### Your instructions
Using the campus housing text below, please answer these questions.
(a) What do experts call the situation brought about by off-campus housing prices and over-recruitment?
(b) Which housing application method did Pacific switch from, and which did it switch to?
(c) What position does Andra Dennis hold?

As the costs of living and property prices continue to increase around the country, colleges nationwide are feeling the effects. State schools are struggling to fit students into on-campus housing and max their capacities with more and more students left out each year. The price of off-campus housing, as well as the over-recruitment many schools now perpetuate, have culminated into what experts are calling a “national college housing crisis.” This year, Pacific rolled out new software to apply for housing – switching from “the housing lottery” to “pick your place.” The switch left many students with lingering concerns and questions about this year’s housing situation and the future of on-campus living at Pacific. I sat down with the associate director of campus living, Andra Dennis, to gain some clarity and dispel rumors.

     This year, Pacific has significantly more students choosing to remain on-campus, whether that be upperclassmen or those who are typically exempt from the on-campus housing requirement. Dennis cited a rise in off-campus housing costs as one of a few factors in this shift, explaining, “Right now we are at a point where we can accommodate students who are required to live on, as well as students who are not required to live on…We are having issues nationwide with the rising prices of housing, so we have been really fortunate to be able to limit how much our costs increase each year. However, that does make us a more viable option for many students than finding a place off campus.”

### Listed entries
DFT results

With GGA-PBEsol, we obtain for OsRu3As8 in C2/m, #12 a bulk elastic modulus of 172 GPa.
Calculations on AlB2-type HfB2 in P6/mmm, #191 with GGA-PBEsol yield a mean atomic volume of 9.8 Å³ per atom. In the lab, it shows a volume of 9.90 Å³/atom (diffraction).
Calculations on Ta4Si3Ge in Pmmm, #47 with PET-OMat-S (machine-learned potential) yield a mean atomic volume of 16.2 Å³ per atom.
With GGA-PBEsol, we obtain for Zn2SnSiO6 in R3, #146 (under biaxial strain of +2.4% in the (0001) plane) a calculated min. direct gap of 2.079 eV.
With MACE-MPA-0 (machine-learned potential), we obtain for ZrC2 in I4_1/amd, #141 (remark: doubtful: it relaxed to a cell whose proportions differ from the given one's by over 8%) a mean atomic volume of 16.0 Å³ per atom.
Calculations on a two-dimensional (2D) nanosheet of ReTe2 (keeping the WTe2 lattice) with revPBE yield a calculated E_gap of 0.00 eV.
Calculations on B1 LaS with SevenNet-l3i5 (machine-learned potential) (remark: without LO-TO splitting) yield a highest phonon wavenumber at q = 0 (without LO–TO splitting) of 245 cm^-1.
With PET-OMat-S (machine-learned potential), we obtain for GeZrO3 in Amm2 (on the lattice of GeSnO3) a softest optical mode frequency at q = 0 (negative if unstable) of -227.6 cm^-1.
Calculations on w-BN in P63mc (-2.4% uniaxial strain along [11-20]) with GGA-PBE yield a unit cell dimension a of 2.545 Å, a unit-cell edge length c of 4.229 Å, a ρ of 3.522 g cm⁻³, a mean distance to the closest neighbouring atom of 1.546 Å, a shortest center-to-vertex distance in the N coordination polyhedron of 1.546 Å and a longest N bond length in the first coordination shell of 1.583 Å. Experiment gives unstrained BN (w-BN, P63mc) a = 2.55, c = 4.213 Å (298 K, X-ray structural analysis). Experiment gives unstrained BN (wurtzite, P63mc) a density of 3.49 g/cm³ (296 K).
Calculations on ZrWO5 in I4mm (at 1.5 GPa) with GGA-PBEsol yield a ΔV/V of -1.157 %.
With GGA-PBEsol, we obtain for CoPtNi6 in P4/mmm, #123 a formation energy per atom of -0.02 eV/atom.
With GW (G₀W₀@PBE), we obtain for MgO in Fm-3m, #225 a calculated E_gap of 6.90 eV. In the lab, MgO (Fm-3m) shows a band gap of 7.6 eV.
Calculations on SrAlGeH in P3m1, #156 with GGA-PBEsol yield a formation energy per atom of -0.54 eV/atom.
With EAM (force field), we obtain for Fe3Co4PtPd4 in Pmm2 (-1.5% biaxial strain in the (010) plane) an energy relative to the unstrained structure of 3.253 meV atom⁻¹ and a half-trace of the in-plane stress tensor (compression negative) of -2.780 GPa.
Calculations on GeSiO4 in P2_1, #4 (under biaxial strain of -1.5% in the (001) plane) with rigid-ion Morse (force field) (remark: without LO-TO splitting) yield a highest phonon wavenumber at q = 0 (without LO–TO splitting) of 1099 cm^-1.
Calculations on Si2As2O in Cmc2_1, #36 with GGA-PBEsol yield a mean atomic volume of 19.7 Å³ per atom.
With rSCAN, we obtain for AuSbAsI in P3m1, #156 (at 2 gigapascals) a mean density of states in a window of roughly ±0.4 eV centred on EF of 0.440 states/eV per atom.
With PET-OMAD-S (machine-learned potential), we obtain for Zn2Cd4Se3Te3 in P3m1, #156 a formation energy per atom of -0.46 eV/atom.
Calculations on Ba2PbSnO6 in Fm-3m with GGA-PBE (remark: doubtful) yield a G_VRH of 73.09 GPa, a Young's modulus (Voigt–Reuss–Hill average) of 180.5 GPa, an elastic modulus C11 of 218.9 GPa, an elastic modulus C12 of 60.73 GPa, an elastic modulus C44 of 69.33 GPa and a Poisson's ratio (Hill) of 0.235.
With PET-OMAD-S+D3(BJ) (machine-learned potential), we obtain for AlB3N4 in Imm2, #44 (at 2 gigapascals) a mean atomic volume of 9.0 Å³ per atom.
Calculations on RuBN2 in P-6m2, #187 with rVV10 yield a D(EF) of 0.265 states/eV per atom and a mean Fermi speed of 5.638 10⁵ m/s.
With GGA-PBEsol, we obtain for thortveitite-type In2Ge2O7 in C2/m (+1.5% biaxial strain in the (001) plane) a unit cell dimension a of 6.758 Å, a lattice constant b of 9.002 Å, a unit-cell edge length c of 4.895 Å, a ρ of 5.570 g cm⁻³, a mean distance to the closest neighbouring atom of 1.827 Å and a shortest center-to-vertex distance in the Ge coordination polyhedron of 1.737 Å. In experiments on In2Ge2O7 (C2/m), a = 6.647, b = 8.773, c = 4.918 Å (300 K, X-ray diffraction, on the paper's own axes).
With GGA-PBE, we obtain for hexagonal-diamond Ge in P63/mmc (+4.5% shear strain between [1-100] and [0001]) (remark: without LO-TO splitting) a highest phonon wavenumber at q = 0 (without LO–TO splitting) of 282 cm^-1. In experiments on unstrained Ge (4-layer polytype, P63/mmc), the highest zone-centre phonon is 299 cm⁻¹ (powder, Raman).
With PET-OMat-S (machine-learned potential), we obtain for CdMg4S4Te in R3m a mean atomic volume of 25.5 Å³ per atom.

### Exercise output
(a) A "national college housing crisis."
(b) It switched from "the housing lottery" to "pick your place."
(c) Associate director of campus living.